▶ **DOCUMENT EXCERPT**
::::::
The impacts of Bill C-92 are not expected to be a panacea, given it comes after the many decades of the tragedies of the Sixties Scoop and residential schools. These have been well documented by Gitksan researcher and activist Cindy Blackstock, the First Nations Child and Family Caring Society of Canada, the Assembly of First Nations, the Truth and Reconciliation Commission of Canada and many others.
While the bill is not expected to immediately turn things around, there were already positive changes afoot across Canada that should be highlighted and celebrated.
Indeed, as stressed by Kenn Richard, a founder of Native Child and Family Services of Toronto, “Indigenous approaches emphasize the importance of family and collectivity as a place for safety, and healing. The learning opportunities from this project and others happening now in Indigenous child welfare services can be instrumental in informing improved practices throughout the wider sector.”
Where children belong
One recently concluded pilot program in Manitoba, focused on strengthening belonging for children, is notable for its many successes.
A few years ago, the Toronto-based charity Until the Last Child launched and funded an innovative “co-created model” called Bringing Families Together (BFT). This two-year multi-stakeholder project was undertaken in partnership with the Government of Manitoba, the four child welfare authorities representing about 11,000 kids in government care, representatives from Indigenous communities, the University of Manitoba and Deloitte Canada.
We both worked in different capacities on the project. Verla, who is First Nation from the Pimicikamak Cree Nation (Cross Lake, Man.) and speaks her Cree language fluently, was a BFT family finder team member over the course of the two-year pilot. Philip was a member of the evaluation advisory committee for the project.
Not surprisingly, much research has shown that without a strong sense of family, community connection and belonging, children in care often experience poor outcomes that may impact their whole lives.
::::::
▶ **STUDY QUESTIONS**
1. Answer these short questions using the passage on Bill C-92 and child welfare.
(a) Which Toronto-based charity launched and funded Bringing Families Together?
(b) What was Verla's role on the project during the two-year pilot?
(c) Of which organization is Kenn Richard named as a founder?
2. Does each statement below agree with the passage on Bill C-92 and child welfare? Reply yes or no to each, and quote the exact words that decide it.
(a) The bill is expected to turn things around at once.
(b) The four child welfare authorities represent about 11,000 kids in government care.
(c) Philip served on the evaluation advisory committee for the project.

▶ **SUPPLIED MATERIAL**
::::::
{"compound": "tetragonal ordered Zn₀.₅Hg₀.₅La₂Se₄", "space_group": "I4̄", "system": "ε_biax = +2% in the (001) plane, all other strains zero", "method": "DFT (PBE)", "mean nearest-neighbor separation [Å]": 2.759, "minimum first-shell coordination distance d_min of Hg [Å]": 2.742, "longest Hg bond length in the first coordination shell [Å]": 2.742}
{"compound": "rhombohedral LaBiFe₂O₆", "space_group": "R3", "system": "ε_biax = +2% in the (0001) plane, all other strains zero", "observed": "unstrained LaBiFe2O6 (orthorhombic perovskite, Pnma): band gap 2.17 eV (ceramic, UV-Vis-NIR diffuse reflectance)", "method": "DFT (PBE)", "calculated band gap [eV]": 0.90}
{"compound": "rhombohedral ordered CdSn₀.₅Ge₀.₅O₃", "space_group": "R3", "system": "(0001) in-plane biaxial strain of -1%", "method": "DFT (PBE)", "out-of-plane strain normal to (0001) [%]": 0.999}
{"compound": "orthorhombic ordered WS₀.₅Se₁.₅", "space_group": "Pmn2₁", "system": "under +1.8% shear between [100] and [010]", "method": "rev-vdW-DF2", "strain energy E_s [meV atom⁻¹]": 0.333, "shearing stress [GPa]": 0.304}
{"compound": "cubic BaSnO₃", "space_group": "Pm3̄m", "system": "at 8 GPa", "observed": "BaSnO3 (perovskite, Pm-3m) at ambient pressure: band gap 3.0 eV (approximate)", "method": "GW (G0W0@PBE)", "calculated band gap [eV]": 2.92}
{"compound": "bcc Ag", "method": "WC", "avg. Fermi velocity v_F [10⁵ m/s]": 13.57}
{"compound": "rhombohedral Sb", "observed": "volume 29.99 Å³/atom (78 K, diffraction)", "method": "DFT-LDA", "V/N [Å³/atom]": 28.9}
{"compound": "rhombohedral Bi₂Se₃", "space_group": "R3̄m", "system": "(0001) in-plane biaxial strain of +2%", "observed": "unstrained Bi2Se3 (R-3m): volume 28.38 Å³/atom (diffraction)", "method": "optB88-vdW", "V/N [Å³/atom]": 30.9}
{"compound": "orthorhombic ordered Mg₀.₂Cd₀.₄Zn₀.₄Te", "space_group": "Imm2", "method": "PET-OMAD-S (machine-learned potential)", "V/N [Å³/atom]": 31.5}
{"compound": "hexagonal TiSn", "space_group": "P6₃/mmc", "method": "DFT (PBEsol)", "V/N [Å³/atom]": 24.5}
{"compound": "hexagonal Na₄CaCS", "space_group": "P6̄m2", "method": "SevenNet-l3i5 (machine-learned potential)", "enthalpy of formation [eV per atom]": -0.03}
{"compound": "hexagonal Zn₄As₂Se", "space_group": "P6̄m2", "method": "DFT (PBEsol)", "enthalpy of formation [eV per atom]": -0.12}
{"compound": "beta-Si₃N₄", "system": "(0001) in-plane biaxial strain of +0.75%", "observed": "unstrained Si3N4 (P63/m): volume 10.39 Å³/atom (200 K, diffraction)", "method": "PET-OMat-S (machine-learned potential)", "V/N [Å³/atom]": 10.7}
{"compound": "rhombohedral Cr₂O₃", "space_group": "R3̄c", "observed": "ordered moment 2.76 μB (for Cr, extrapolated to 0 K)", "method": "revPBE", "highest spin moment of any atom [Bohr magnetons]": 2.563}
{"compound": "SrFe2ZrO6", "space_group": "P4/mmm", "method": "DFT (PBEsol)", "enthalpy of formation [eV per atom]": -2.10}
{"compound": "WC-type WN", "observed": "bulk modulus 342 GPa (powder, hydrostatic volume compression)", "method": "DFT (PBE)", "compression modulus [GPa]": 375}
{"compound": "Pt2Cu3Al5", "space_group": "P4/mmm", "method": "r2SCAN meta-GGA", "lowest zone-center optical phonon frequency (negative if imaginary) [1/cm]": 60.55}
{"compound": "anti-Ruddlesden-Popper Ca4Sb2O", "space_group": "I4/mmm", "method": "DFT (PBE)", "enthalpy of formation [eV per atom]": -1.63}
{"compound": "tetragonal CoCu₂Al", "space_group": "P4mm", "method": "EAM (force field)", "remark": "doubtful: it relaxed to a cell whose proportions differ from the given one's by over 8%; without LO-TO splitting", "maximum zone-center phonon frequency (no LO-TO splitting) [1/cm]": 284}
{"compound": "rhombohedral MgGeN₂", "space_group": "R3m", "system": "ε_biax = +1.6% in the (0001) plane, all other strains zero", "method": "DFT (PBEsol)", "lowest zone-center optical phonon frequency (negative if imaginary) [1/cm]": 156.3}
{"compound": "Si7Ge", "space_group": "Cm", "method": "rSCAN", "remark": "doubtful: it includes the strain energy of another functional's geometry", "enthalpy of formation [eV per atom]": 0.02}
{"compound": "orthorhombic Pt₂Si", "space_group": "Pnma", "system": "with the lattice vectors of Ni₂Si", "method": "DFT (PBEsol)", "electronic density of states near the Fermi level (within about 0.4 eV) [states/eV per atom]": 0.268}
{"compound": "hexagonal ordered W₀.₆Mo₀.₄N", "space_group": "P6̄m2", "method": "PET-MAD-S 1.6 (machine-learned potential)", "lowest zone-center optical phonon frequency (negative if imaginary) [1/cm]": 49.10}
{"compound": "monoclinic MgCoTe₄", "space_group": "P2₁/c", "method": "SevenNet-0 (machine-learned potential)", "Voigt–Reuss–Hill shear modulus [GPa]": 18.10, "polycrystalline Young's modulus (Hill) [GPa]": 48.96, "Voigt-Reuss-Hill Poisson ratio ν_VRH": 0.352, "polycrystalline longitudinal elastic wave velocity v_l [km s⁻¹]": 3.463, "polycrystalline shear wave velocity [km s⁻¹]": 1.654, "Debye temperature from elastic constants [K]": 189.8}
{"compound": "fcc Fe", "space_group": "Fm3̄m", "observed": "density 7.65 g/cm³ (γ, fcc, high-temperature phase), a = 3.647 Å (γ, cF4, high-temperature phase)", "method": "DFT (PBE)", "remark": "not the ground state", "density ρ [g cm⁻³]": 8.760, "mean nearest-neighbor separation [Å]": 2.465, "cell length a [Å]": 3.485, "mean distance between the iron site and the 12 closest atoms [Å]": 2.465}
{"compound": "trigonal ordered Ta₀.₅Nb₀.₅N", "space_group": "P3̄m1", "system": "ε_biax = +2.4% in the (0001) plane, all other strains zero", "method": "DFT (PBE)", "electronic density of states near the Fermi level (within about 0.2 eV) [states/eV per atom]": 0.234, "strain energy E_s [meV atom⁻¹]": 29.50, "average in-plane normal stress (+ tensile, − compressive) [GPa]": 17.49}
{"compound": "rhombohedral CdMnO₂", "space_group": "R3̄m", "system": "(0001) in-plane biaxial strain of +2.4%", "method": "r2SCAN meta-GGA", "remark": "doubtful", "electronic density of states near the Fermi level (within about 0.2 eV) [states/eV per atom]": 0.060, "degree of spin polarisation around E_F [%]": 87.94}
{"compound": "Gd2GaAlO6", "space_group": "R-3", "method": "HSEsol", "calculated band gap [eV]": 6.27}
{"compound": "TiO2-II", "space_group": "Pbcn", "system": "-1.5% uniaxial strain along [001]", "method": "GFN1-xTB (tight binding)", "lowest zone-center optical phonon frequency (negative if imaginary) [1/cm]": 142.4}
{"compound": "monoclinic ScInAlN₃", "space_group": "C2/m", "method": "DFT-LDA", "V/N [Å³/atom]": 10.6}
{"compound": "Sc4RuZnGa2", "space_group": "R-3m", "method": "PET-OMAD-S (machine-learned potential)", "enthalpy of formation [eV per atom]": -0.59}
{"compound": "tetragonal Pb₃ZrTi₂O₉", "space_group": "P4mm", "method": "DFT (PBEsol)", "V/N [Å³/atom]": 13.1}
::::::
▶ **YOUR RESPONSES**
1.
(a) Until the Last Child
(b) BFT family finder team member
(c) Native Child and Family Services of Toronto

2.
(a) No: "the bill is not expected to immediately turn things around"
(b) Yes: "the four child welfare authorities representing about 11,000 kids in government care"
(c) Yes: "Philip was a member of the evaluation advisory committee for the project."